Although yield can be of particular importance to some investors--especially retirees dependent on their investments to cover living expenses--it's easy to lose sight of the fact that even funds with low or nonexistent dividend yields can be good long-term investments. As Christine Benz, Morningstar's director of personal finance, pointed out in her article, "Stop Scrounging for Income and Sell Some Stocks," a total-return perspective--which incorporates both capital appreciation and income generated by an investment--often serves investors better than a narrow focus on income. In fact, a fund with a low yield will provide stronger total returns than one with a much higher yield if its holdings perform well enough.

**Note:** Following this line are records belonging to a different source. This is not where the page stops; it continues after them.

Simulation summary

| formula | symmetry | functional | remark | formation energy [eV per atom] |
|---|---|---|---|---|
| AgAu₃Zn₄ | #166 | r²SCAN | - | -0.19 |
| Cu₂SeSnTe₂ | #36 | PBEsol+D3 | - | -0.11 |
| Al₄Co₂CuRu | #139 | r2SCAN+rVV10 | - | -0.52 |
| CoCu3 | C2/m | HSE | doubtful: it includes the strain energy of another functional's geometry | 0.05 |
| Mo₃S₄Te₂ | #8 | LDA | - | -0.82 |
| CdMg₃O₈Zn₄ | #5 | GGA-PBEsol | - | -1.83 |
| HfMn₂Ti₃ | #123 | r²SCAN | - | -0.03 |
| BaCrCuTe₃ | #11 | r2SCAN+rVV10 | doubtful: it includes the strain energy of another functional's geometry | -0.89 |
| O₅TiW | #8 | HSE | - | -2.50 |
| Al₄As₄InP | #8 | LAK | doubtful: it includes the strain energy of another functional's geometry | -0.57 |
| Co₃Fe₂Ni₄ | #12 | r2SCAN+rVV10 | - | -0.05 |
| Cd₄HgSSe₃Te | #6 | r²SCAN | - | -0.60 |
| F₆PdRb | #166 | r2SCAN+rVV10 | - | -1.80 |
| AgBiCuO₃ | #7 | AM05 | doubtful: it includes the strain energy of another functional's geometry | -0.59 |
| Ba₂Bi₂O₅ | #62 | MACE-MPA-0 (machine-learned potential) | - | -2.08 |
| In₂Ni₆SbSn | #187 | r²SCAN | - | -0.11 |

ordered In0.5GaAl0.5O3 (R3), -4.5% axial strain in the [1-100] direction by PBE => unit-cell parameter c 13.98 Å, crystal density 6.060 g/cm3, mean distance to the closest neighbouring atom 1.927 Å, minimum first-shell coordination distance d_min of Al 1.884 Å, distance from Al to its farthest first-shell neighbor 1.980 Å, mean strain normal to the load axis 1.500 %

First-principles data

## K2ZnZrS4 in P2/m, no. 10
HSE results
theoretical density: 3.291 g cm⁻³
mean distance to the closest neighbouring atom: 2.683 Å
cell parameter a: 6.734 Å
unit cell dimension b: 3.761 Å
c: 7.622 Å
cell angle beta (conventional cell): 108.4 °

## SrCoS2O8 in C2/m, no. 12, at the lattice parameters of BaCoS2O8
GGA-PBEsol results
remark: without LO-TO splitting
top zone-centre optical mode: 1165 cm^-1

## Ta2Ir in I4/mmm
r²SCAN results
ρλ figure of merit for basal-plane transport: 6.251 10⁻¹⁶ Ω m²
ρλ figure of merit for c-axis transport: 8.627 10⁻¹⁶ Ω m²

## Sr6TiO8 in Fm-3m, no. 225
r²SCAN results
CBM effective mass: 0.59 m₀

## AlGaTe5 in I-4, no. 82
PBEsol+D3(BJ)-ATM results
bulk modulus K: 32 GPa

## AuGeAs2 in C2/m
MACE-MPA-0 (machine-learned potential) results
lowest optical-branch frequency at the BZ center (negative for an imaginary mode): 53.09 cm^-1

## Ni2Fe3 in Immm, no. 71
GGA-PBEsol results
remark: without LO-TO splitting
top zone-centre optical mode: 291 cm^-1

## BiSb3S4TeSe in Cm, no. 8
rVV10 results
volume per atom: 27.7 Å3/atom

## CsCl-type CoSi in Pm-3m, +2.25% shear strain between [001] and [110]
PET-OMat-S (machine-learned potential) results
remark: without LO-TO splitting
top zone-centre optical mode: 290 cm^-1
experiment: unstrained CoSi (P213): highest zone-centre phonon = 420 cm⁻¹ (single crystal, infrared reflectivity)

## LaY3Sb2Se2 in Pm, no. 6
r²SCAN results
DOS within ~0.2 eV of EF: 0.400 states/eV per atom

## ordered Sn0.125Ge0.125Si0.75 in P3m1, no. 156
r²SCAN results
E_f: 0.10 eV per atom

## Li2BaI4 in C2/m, no. 12
PET-OMat-S (machine-learned potential) results
E_f: -1.56 eV per atom

## K4BeP2 in R-3m, no. 166
DD-RSH-CAM results
calculated smallest direct gap: 2.598 eV

## ordered KGa0.5In0.5O2 in P2/m, no. 10
GW (G₀W₀@HSE06) results
calculated smallest direct gap: 4.971 eV

## WPtRu in P4/nmm, no. 129
r²SCAN results
phonon-limited resistivity along the c axis at 300 K: 41.07 μΩ-cm
e-ph coupling constant: 0.305
electron MFP at 300 K: 8.745 nm

## In3Ga2N4As in R3m, no. 160
GGA-PBEsol results
lowest optical-branch frequency at the BZ center (negative for an imaginary mode): 41.74 cm^-1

DFT (PBE) predicts that Mo3CrN4 (P2/m) has an average nearest-neighbor distance at the 6-coordinate Cr site of 2.099 Å.
DFT (PBE) gives CrNbTa$_{4}$C$_{4}$ (C2/m) an average nearest-neighbor distance at the 6-coordinate Cr site of 2.188 Å.
DFT (PBEsol) predicts that CrSnO$_{5}$ (Pm) has an average nearest-neighbor distance at the 6-coordinate Cr site of 1.849 Å.
DFT (PBEsol) predicts that Cr$_{2}$Ta$_{2}$CN$_{3}$ (C2/m) has an average nearest-neighbor distance at the 6-coordinate Cr site of 2.085 Å.
DFT (PBEsol) gives V2TaCrC4 (C2/m) an average nearest-neighbor distance at the 6-coordinate Cr site of 2.092 Å.
DFT (PBEsol) gives Hf3Ti2CrN6 (Pm) an average nearest-neighbor distance at the 6-coordinate Cr site of 2.125 Å.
First-principles data

hydroxylated ($\bar{1}$11) face of monoclinic-phase ZrO$_2$ bearing 4.5 bridging OH groups per square nanometer, surface Zr atom (bonded to 6 O, and to F of the adsorbate; 1.7 Å below the adsorbate-free surface's top heavy atom; one of 3 alike) beside reacted NF3 (split into NO (with O from the slab, with no bond to the surface) and 3 × F (on Zr)), surface coverage 0.75 nm⁻² / r2SCAN+rVV10 (remark: other products may be lower) / smallest bonded Zr–O distance 2.05 angstrom / maximum Zr–O bond length 2.33 angstrom / Zr–F(ads) bond length 2.00 angstrom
Simulation summary

## MoSnS4 (space group P-6m2)
r2SCAN results
remark: doubtful: it includes the strain energy of another functional's geometry
ΔH_f: -0.5 eV atom⁻¹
First-principles data

Crystal & Space group & System & Theory & Remark & Result \\
\hline
Sc3Ag2 & P-3m1 & - & HSE06 & - & DOS near EF (about ±0.2 eV) 0.727 states/eV per atom \\
NbSiP & P4/nmm & +1.5% shear, axes [001] and [110] & HSE06 & - & DOS near EF (about ±0.2 eV) 0.166 states/eV per atom; strain energy 0.306 meV per atom; σ_shear 0.471 GPa \\
InSnSb2 & Cmmm & - & HISS & - & DOS near EF (about ±0.2 eV) 0.506 states/eV per atom; average band velocity magnitude at EF 8.480 10⁵ m/s \\
Pd3FeCu2 & P4/mmm & - & MS-B86bl & - & DOS near EF (about ±0.2 eV) 0.412 states/eV per atom; spin polarisation of the electronic states near the Fermi level -46.93 %; maximum spin magnetic moment on a single atom 3.342 μB \\
Pd5In & P-62m & in the Ag5In lattice & optB88-vdW & - & DOS near EF (about ±0.2 eV) 1.026 states/eV per atom \\
antiperovskite Co3ZnC & - & - & GGA-PBEsol & - & DOS near EF (about ±0.2 eV) 0.793 states/eV per atom; spin polarisation of the electronic states near the Fermi level -50.70 %; maximum spin magnetic moment on a single atom 0.364 μB \\
AuIn2Sn2Sb & R-3m & - & r²SCAN & doubtful & DOS near EF (about ±0.2 eV) 0.383 states/eV per atom \\
PbSi4C2Ge3 & Imm2 & - & LAK & - & DOS near EF (about ±0.2 eV) 0.122 states/eV per atom \\
Ti5Fe & P4/mmm & - & revTPSS & - & DOS near EF (about ±0.2 eV) 1.213 states/eV per atom \\
D022 niobium trialuminide & I4/mmm & -2.4% (110) biaxial strain, out-of-plane dimension fixed & HSE06 & - & DOS near EF (about ±0.2 eV) 0.111 states/eV per atom; strain energy 22.01 meV per atom; average in-plane stress (tensile positive) -9.902 GPa \\
BaGa2Si2 & P-3m1 & - & HISS+SOC & - & DOS near EF (about ±0.2 eV) 0.093 states/eV per atom \\
MgPt2Al & P4/mmm & - & GGA-PBEsol & - & DOS near EF (about ±0.2 eV) 0.238 states/eV per atom; VRH shear modulus G 76.06 GPa; polycrystalline Young's modulus (Hill) 199.2 GPa; second-order elastic constant C11 258.9 GPa; second-order elastic constant C12 123.0 GPa; second-order elastic constant C13 144.6 GPa \\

DFT results

Crystal	Space group	Theory	V/N [Å³ per atom]
BeCdSeTe	#160	PBE	21.4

Calculated properties

## Na7LiO8 [C2/m]
BLYP+D3 results
remark: doubtful: it includes the strain energy of another functional's geometry
energy of mixing from LiO and NaO in the P63/mmc structure: 41.91 meV/atom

A fixation on yield also might cause an investor to unwittingly tilt his portfolio toward dividend-paying sectors, such as consumer staples and utilities, and away from others, such as technology. Thus, a fund that happens to pay a lower yield might be needed to help with sector diversification. As an example, in the runup to the 2008 financial crisis, a yield-seeking investor might have loaded up his portfolio with dividend-paying financial-services stocks, leading to disastrous results when the sector tanked.

A low-yielding fund also can provide diversification in other ways--for example if it offers below-average volatility that can help stabilize the risk profile of a portfolio.

If you're the type of investor who reflexively avoids funds with below-average yields but are wondering whether you've been overlooking worthwhile funds as a result, our  Premium Fund Screener tool can offer some guidance. We set the tool to find medalist U.S.-equity funds with SEC yields lower than 1.5% (the S&P 500 currently yields around 2%) and below-category-average expense ratios--after all, you don't want high fees eating away at those all-important returns. We screened out institutional funds and those closed to new investors as well as funds that carry a sales charge, though investors who don't mind paying a load or who have access to load-free versions of some funds can simply remove that part of the screen. Premium Members can  click here to see the full screen, which includes the following funds.

 Vanguard Small Cap Index (NAESX)     
Yield: 1.19% | Analyst Rating: Gold     
This fund recently changed its benchmark to the CRSP US Small Cap Index and provides diversified exposure to U.S. small-company stocks. (Be aware that many smaller companies don't pay dividends so that they may reinvest in themselves, so it's not uncommon to find low yields among funds that invest in these smaller companies.) As with the majority of Vanguard index funds (and the many other Vanguard funds on the list) low costs are a major advantage here. The fund's 0.24% expense ratio is low for a small-cap, no-load fund ( Vanguard Small Cap ETF (VB), an exchange-traded version of the fund, is even cheaper at just 0.09%). Although it simply tracks the small-cap market, the fund has delivered top one-third annualized returns in the small-blend category during the trailing three-, five-, and 10-year periods.

 Amana Growth (AMAGX)     
Yield: 0.34% | Analyst Rating: Silver    
Designed for Muslim investors but open to anyone, this large-growth fund avoids stocks that get more than 5% of their revenues from alcohol, tobacco, gambling, pornography, or pork. Financials stocks are also excluded because of the Islamic prohibition on paying or receiving interest, which also leaves out companies with debt/market-cap ratios greater than 30%. The fund is heavily weighted toward technology (40% of the portfolio, or nearly double the category average, as of March 31), and health care (24% versus 16% for the category). The fund keeps volatility in check by investing in stable, growing companies but is prone to periods of underperformance when its style is out-of-favor. The fund has underperformed in recent years as financials have rallied, but its 10- and 15-year records remain in the top 5% of its category. Its 1.11% expense ratio is above-average for a large-cap, no-load fund but below the large-growth category average of 1.23%. Also bear in mind that fund fees generally are deducted from income, with whatever remains being passed on to shareholders, so the fact that funds like this have low yields may be partly attributable to their fee levels.